Friday, July 20, 2007 | 5:33 p.m. CDT; updated 9:50 a.m. CDT, Saturday, July 5, 2008

KANSAS CITY — Kansas lawmakers are upset about a new law in Missouri that eliminates an income tax deduction for Kansans who cross the state border to work.

Kansas legislators said they have been hearing from angry constituents, and some lawmakers are talking retaliation if Missouri doesn’t rescind the provision.

“It’s downright unneighborly,” said Kansas Senate Majority Leader Derek Schmidt, R-Independence. “A little cross-border dialogue would be in order.”

Gov. Matt Blunt signed a bill this month providing an income tax break for Missourians who receive Social Security, which also contained a provision eliminating the deduction for real estate taxes paid outside Missouri.

People who pay property taxes in another state had been allowed to deduct that from the income tax they pay in Missouri, just as Missourians are allowed to deduct their in-state property taxes from their income taxes.

When asked this month about increasing taxes on Kansans, Blunt said his focus was on reducing taxes for residents in his state.

The comments and decision-making attracted criticism from Kansas.

“That’s just an example of Governor Blunt’s youth and immaturity on full display,” said Kansas Rep. Kenny Wilk, R-Lansing.

Based on commuting patterns, Johnson County’s Economic Research Institute estimates that more than 71,000 residents from eight nearby Missouri counties work in Johnson County. At least 53,000 from the Kansas county work in those Missouri counties.

Retaliation, “would actually be fairly easy to do,” said Wilk, chairman of the Kansas House Taxation Committee.

“Why shouldn’t we raise taxes on Missourians working in Kansas?” asked Rep. Arlen Siegfreid, R-Olathe.

One option is to enact a provision similar to Missouri’s, which would increase the tax on Missouri residents working in Kansas, said Joan Wagnon, Kansas secretary of revenue.

When told about a risk of a retaliatory tax, Blunt said the two states’ tax codes probably have all sorts of things for people to complain about. He signed the legislation, he said, because its main provision was to phase out income taxes on Social Security benefits.

The Missouri Senate added the tax increase on out-of-state residents to the measure. Blunt said he did not support that change, but neither did he strongly oppose it.

“I looked at the bill as a tax cut for Missourians, particularly seniors, and it had no negative implications for Missourians,” Blunt said.

They deduction also affects people living in Nebraska, Iowa, Illinois, Kentucky, Tennessee, Arkansas and Oklahoma.

If Kansas retaliates, however, some of Blunt’s constituents would pay more.

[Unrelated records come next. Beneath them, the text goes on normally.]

Calculated properties

r2SCAN+rVV10 run on CuYSi2 (Cmcm, orthorhombic) finished: ρ = 5.19 g/cm³, ΔE vs. competing phases = 34 meV atom⁻¹, cohesive energy (E_coh) = 5.17 eV atom⁻¹, total density of states (TDOS) at E_F = 0.20 per eV per atom
r2SCAN, with independent particles run on Mo3N2 (P63/mmc) finished: film k at 365 nm = 2.70, film refractive index at 365 nm = 3.90
HSE06 run on ZrCaO2 (P63/mmc, hexagonal) finished: calculated VBM–CBM gap = 1.30 eV
r2SCAN with the gap of HSE06, with independent particles run on SnHfS3 (R-3, rhombohedral) finished: film k at 193 nm = 1.58, film refractive index at 193 nm = 1.93
r2SCAN+rVV10 run on AlCa2GeO6 (P21/c, monoclinic) finished: ΔE vs. competing phases = 103 meV atom⁻¹, total density of states (TDOS) at E_F = 0.36 per eV per atom
r2SCAN+rVV10 run on KB12N15 (P1, triclinic) finished: formation energy from the elements = -1.21 eV atom⁻¹
r2SCAN run on RuGd3O7 (Cmc21, orthorhombic) finished: atomic volume = 13.2 Å³/atom [observed: RuGd3O7 (Cmcm): volume = 13.11 Å³/atom (diffraction)]
r2SCAN run on Cr2MoNd3B12 (C2/m, monoclinic), (11-1) surface plane finished: work function = 3.47 eV
r2SCAN run on beta-magnesium molybdate (C2/m, monoclinic) finished: ρ = 3.81 g/cm³, ΔE vs. competing phases = -46 meV atom⁻¹, cohesive energy (E_coh) = 5.61 eV atom⁻¹
r2SCAN+U run on WV2O8 (P212121, orthorhombic) finished: modulus of rigidity = 40 GPa, Young's modulus E = 91 GPa
r2SCAN+U run on ScMoB2O6 (R-3, rhombohedral), temperature: 300 (remark: without scattering by spins) finished: largest eigenvalue of κ_lat (r2SCAN+U, phonon BTE, T = 300 K) = 24.62 W/(m·K), average lattice thermal conductivity of the isotopically pure crystal at 300 K (BTE, r2SCAN+U) = 23.69 W/(m·K), r2SCAN+U phonon thermal conductivity in the a direction at 300 K from Boltzmann transport theory = 24.62 W/(m·K), κ_lat,b (300 K, BTE, r²SCAN+U) = 24.62 W/(m·K), κ_ph ∥ c (300 K, BTE, r2SCAN with Hubbard U) = 19.07 W/(m·K)
r2SCAN run on GeSeS (I212121, orthorhombic) finished: compression modulus = 22 GPa
r2SCAN+rVV10 run on AuSbTe (C2/c) finished: ρ = 9.06 g/cm³, ΔE vs. competing phases = -35 meV atom⁻¹, cohesive energy (E_coh) = 3.12 eV atom⁻¹
r2SCAN run on Ta4Sr3KO12 (P4/mmm, tetragonal) finished: magnetization M = 0.00 μ_B/atom
r2SCAN run on Cd2MgS3 (Cmc21, orthorhombic) finished: atomic volume = 24.4 Å³/atom
r2SCAN run on In2Au3Lu (P-3m1, trigonal) finished: compression modulus = 98 GPa
HSE06 run on Rh3GaCo2S8 (R-3m, rhombohedral) finished: calculated VBM–CBM gap = 1.43 eV
r2SCAN+DMFT at 600 K with no U on the anions run on Ni5SiO8 (C2/m), double counting: following, bands: r2scan, kelvin: 600, wavelength: 633 (remark: as a metal, which may be false) finished: paramagnetic-phase gap from DMFT optics = 0.0 eV, R(633 nm) from DMFT = 20 %, optical absorption coefficient α at λ = 633 nm (DMFT) = 18.1 per μm, conductivity spectral weight from 0 to 0.5 eV in DMFT, normalised to its band-theory value = 12 %, DMFT solar absorptance of a flat metal surface = 79 %, daylight transmittance of a 10 nm film of the metal from dynamical mean-field theory = 69 %
r2SCAN+U run on WNi3Hg2O8 (P4332, cubic) finished: formation energy from the elements = -1.24 eV atom⁻¹
r2SCAN run on BP3O6N2 (P1) finished: formation energy from the elements = -1.87 eV atom⁻¹
PBEsol run on aluminium diboride (P6/mmm, hexagonal) finished: magnetization M = 0.00 μ_B/atom
perturbation theory (r2SCAN) run on ZnSb2 (P21/c), temperature: 600, bands: hse06, carriers: holes, doping: 19 finished: high-frequency dielectric constant used as input to AMSET = 13.9
r2SCAN+U run on Ni3Cd2TeO8 (P4332, cubic) finished: atomic volume = 12.1 Å³/atom
HSE06 run on In2BeS4 (Fd-3m, cubic) finished: magnetization M = 0.00 μ_B/atom
r2SCAN run on ordered Mg0.125Hg0.5Cd0.375 (I4/mmm, tetragonal) finished: rms electron velocity at the Fermi level = 13.03 10⁵ m/s
AMSET (on r2SCAN's bands) run on Cd2SeS (Pna21), wavelength: 405, thickness: 500, diameter: 20, bias: 1.2, gap: HSE06, bands: semilocal finished: electron mobility in the photodiode = 345.8 cm² V⁻¹ s⁻¹, hole mobility in the photodiode = 14.7 cm² V⁻¹ s⁻¹
r2SCAN, from the optical spectrum run on Hf7Ge2N10 (P-3m1, trigonal) finished: intraband plasma frequency = 5.34 eV
r2SCAN run on Nb4NiGe (I422), (332) surface, no spin finished: work function = 4.16 eV
r2SCAN run on Al3GaZn12Sb8Te10 (P1, triclinic), (301) surface plane (remark: may be polar) finished: E_surf = 0.50 J/m²
r2SCAN run on FeNiB2 (Amm2) finished: compression modulus = 262 GPa
r2SCAN, of the electrons alone, at long wavelengths run on TaMg3ON3 (R3m, rhombohedral) finished: birefringence δ = 0.148, refractive index (RI) = 2.673
r2SCAN run on monoclinic Cu2GeS3 (Cc) finished: formation energy from the elements = -0.41 eV atom⁻¹ [observed: formation enthalpy = -226 kJ/mol (298 K, EMF)]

The Missouri Revenue Department said the average federal return from Missouri deducted $2,178 in real estate taxes in 2006. If out-of-state residents paid the same average real estate taxes, the new tax would generate more than $14 million a year for Missouri.

For Kansas residents, the higher Missouri taxes would be offset by lower taxes owed to Kansas, because Kansans get a credit on their state returns for income taxes paid elsewhere.